Description
Poetry. Translated from the Yiddish by Faith Jones, Jennifer Kronovet, and Samuel Solomon. Foreword by Edward Hirsch. "These remarkably vivid poems could be titled something like 'Sensation And How To Think It.' They are carefully made, but the poet allows herself a certain carelessness to say the unsayable. She is interested in violence and tenderness together, as our nervous systems seem to be. There are lovely Reznikoffian glimpses of Manhattan; there are the pleasures of the short poem—the poem passing but lingering. The poems are of their time in the best possible way: you want to be there then, too. Early in the 20th century, in New York, having learned Yiddish or some other language new to you, watching a new age by born as if that were natural." —Alice Notley
Author Bio
Celia (Tsilye) Dropkin, née Tsipporah Levine (1887-1956), was born in Babruysk in what is now Belarus.
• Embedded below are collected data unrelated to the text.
{"formula": "orthorhombic Sn2CaSe3", "sg": "Immm", "case": "shear strain of +0.75% between the [001] and [010] directions", "xc": "PET-OMat-S+D3(BJ) (machine-learned potential)", "lowest ω_opt(Γ) (< 0 if imaginary) [cm-1]": 48.16}
{"formula": "monoclinic Ac2Cs2SeS3", "sg": "Pm", "case": "+1.6% [100] uniaxial strain", "xc": "r2SCAN", "lowest ω_opt(Γ) (< 0 if imaginary) [cm-1]": 40.48, "ε_∞ (isotropic average)": 4.189, "static refractive index n(0) averaged over directions": 2.047}
{"formula": "SrIrAs", "sg": "P63/mmc", "xc": "PET-OMat-S (machine-learned potential)", "lowest ω_opt(Γ) (< 0 if imaginary) [cm-1]": 47.95}
{"formula": "tetragonal Sn4C5", "sg": "I4/m", "xc": "HSE06", "lowest ω_opt(Γ) (< 0 if imaginary) [cm-1]": 115.9}
{"formula": "monoclinic ZnSiAsSb", "sg": "Cc", "xc": "r2SCAN", "lowest ω_opt(Γ) (< 0 if imaginary) [cm-1]": 69.16}
{"formula": "CsRhSe2", "sg": "R3m", "xc": "PET-OMAD-S (machine-learned potential)", "lowest ω_opt(Γ) (< 0 if imaginary) [cm-1]": 59.13, "Tr(κ_L)/3 at room temperature [W/mK]": 2.974, "lattice thermal conductivity perpendicular to the c axis at room temperature [W/mK]": 3.812, "lattice thermal conductivity κ_L along c at room temperature [W/mK]": 1.299, "isotropic average of the lattice thermal conductivity tensor at room temperature in the absence of isotopic disorder [W/mK]": 3.015}
{"formula": "tetragonal PtNi", "sg": "P4/mmm", "case": "in the RuPt lattice", "xc": "LDA", "lowest ω_opt(Γ) (< 0 if imaginary) [cm-1]": 130.1}
{"formula": "hexagonal CuNb", "sg": "P63/mmc", "xc": "LDA", "lowest ω_opt(Γ) (< 0 if imaginary) [cm-1]": 144.6}
{"formula": "AlPS4", "sg": "I-4", "case": "+1.5% biaxial strain in the (001) plane", "xc": "PBEsol", "lowest ω_opt(Γ) (< 0 if imaginary) [cm-1]": 99.93}
{"formula": "rhombohedral YCsSTe", "sg": "R3m", "xc": "PET-OMat-S (machine-learned potential)", "lowest ω_opt(Γ) (< 0 if imaginary) [cm-1]": 51.48}
{"formula": "SrScAgSe3", "sg": "Cmcm", "xc": "r2SCAN", "lowest ω_opt(Γ) (< 0 if imaginary) [cm-1]": 39.06, "ε_∞ (isotropic average)": 7.555, "static refractive index n(0) averaged over directions": 2.749}
{"formula": "orthorhombic Ta2ZrC", "sg": "Cmmm", "case": "+1% isotropic strain within the (001) plane", "xc": "PET-OMat-S (machine-learned potential)", "lowest ω_opt(Γ) (< 0 if imaginary) [cm-1]": 123.1}
{"formula": "orthorhombic Cd3MgBa2Ge4", "sg": "C222", "case": "-0.5% isotropic strain within the (001) plane", "xc": "r2SCAN", "lowest ω_opt(Γ) (< 0 if imaginary) [cm-1]": 40.43}
{"formula": "orthorhombic AgSrAsO4", "sg": "Cmcm", "xc": "r2SCAN", "lowest ω_opt(Γ) (< 0 if imaginary) [cm-1]": 32.26}
{"formula": "tetragonal Zn3AuPd2", "sg": "P4/mmm", "xc": "vdW-DF3-opt1", "lowest ω_opt(Γ) (< 0 if imaginary) [cm-1]": 58.27}
{"formula": "Sc2ZrGaO", "sg": "P4/mmm", "xc": "PBEsol", "lowest ω_opt(Γ) (< 0 if imaginary) [cm-1]": 128.4}
{"formula": "orthorhombic Al4P3Sb", "sg": "Amm2", "xc": "GFN1-xTB (tight binding)", "lowest ω_opt(Γ) (< 0 if imaginary) [cm-1]": 26.02}
{"formula": "WNb2Mo5", "sg": "I4/mmm", "xc": "PET-OMAD-S (machine-learned potential)", "lowest ω_opt(Γ) (< 0 if imaginary) [cm-1]": 145.4}
{"formula": "rhombohedral Ag6TeSe6", "sg": "R-3m", "xc": "HSE06", "lowest ω_opt(Γ) (< 0 if imaginary) [cm-1]": 21.80}
{"formula": "trigonal GaB2N2As", "sg": "P3m1", "case": "in the GaB2N2P lattice", "xc": "rVV10", "lowest ω_opt(Γ) (< 0 if imaginary) [cm-1]": -65.56}
{"formula": "tetragonal ZnAg3La4", "sg": "P4/mmm", "case": "external pressure of 8 GPa", "xc": "PBEsol", "lowest ω_opt(Γ) (< 0 if imaginary) [cm-1]": 45.36}
{"formula": "rhombohedral Al3Ga2P2As3", "sg": "R3m", "xc": "r2SCAN", "lowest ω_opt(Γ) (< 0 if imaginary) [cm-1]": 53.93, "Tr(κ_L)/3 at room temperature [W/mK]": 38.41, "lattice thermal conductivity perpendicular to the c axis at room temperature [W/mK]": 45.97, "isotropic average of the lattice thermal conductivity tensor at room temperature in the absence of isotopic disorder [W/mK]": 39.03}
{"formula": "tetragonal InZnY2", "sg": "P4/mmm", "xc": "PBEsol", "lowest ω_opt(Γ) (< 0 if imaginary) [cm-1]": 103.4}
{"formula": "BaRh3B2", "sg": "P6/mmm", "case": "-2% biaxial strain in the (0001) plane", "xc": "SevenNet-0 (machine-learned potential)", "lowest ω_opt(Γ) (< 0 if imaginary) [cm-1]": 59.74}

After attending Russian-language schools and teaching briefly in Warsaw, she went to Kiev in 1907. There she met the Hebrew writer Uri Nissan Gnessin and began to write poems in Russian, one of which Gnessin adapted into Hebrew and published without acknowledging its source. In 1912 she joined her husband in New York, where she continued to write in Russian but also began to publish Yiddish translations of her Russian poetry. Known primarily as a Yiddish poet, she was also a painter and wrote short stories and the novel Di tsvey gefiln (Two Feelings, translated here as DESIRES) in the 1930s. Her poetry has been both lauded and criticized for its sexual imagery and eroticism.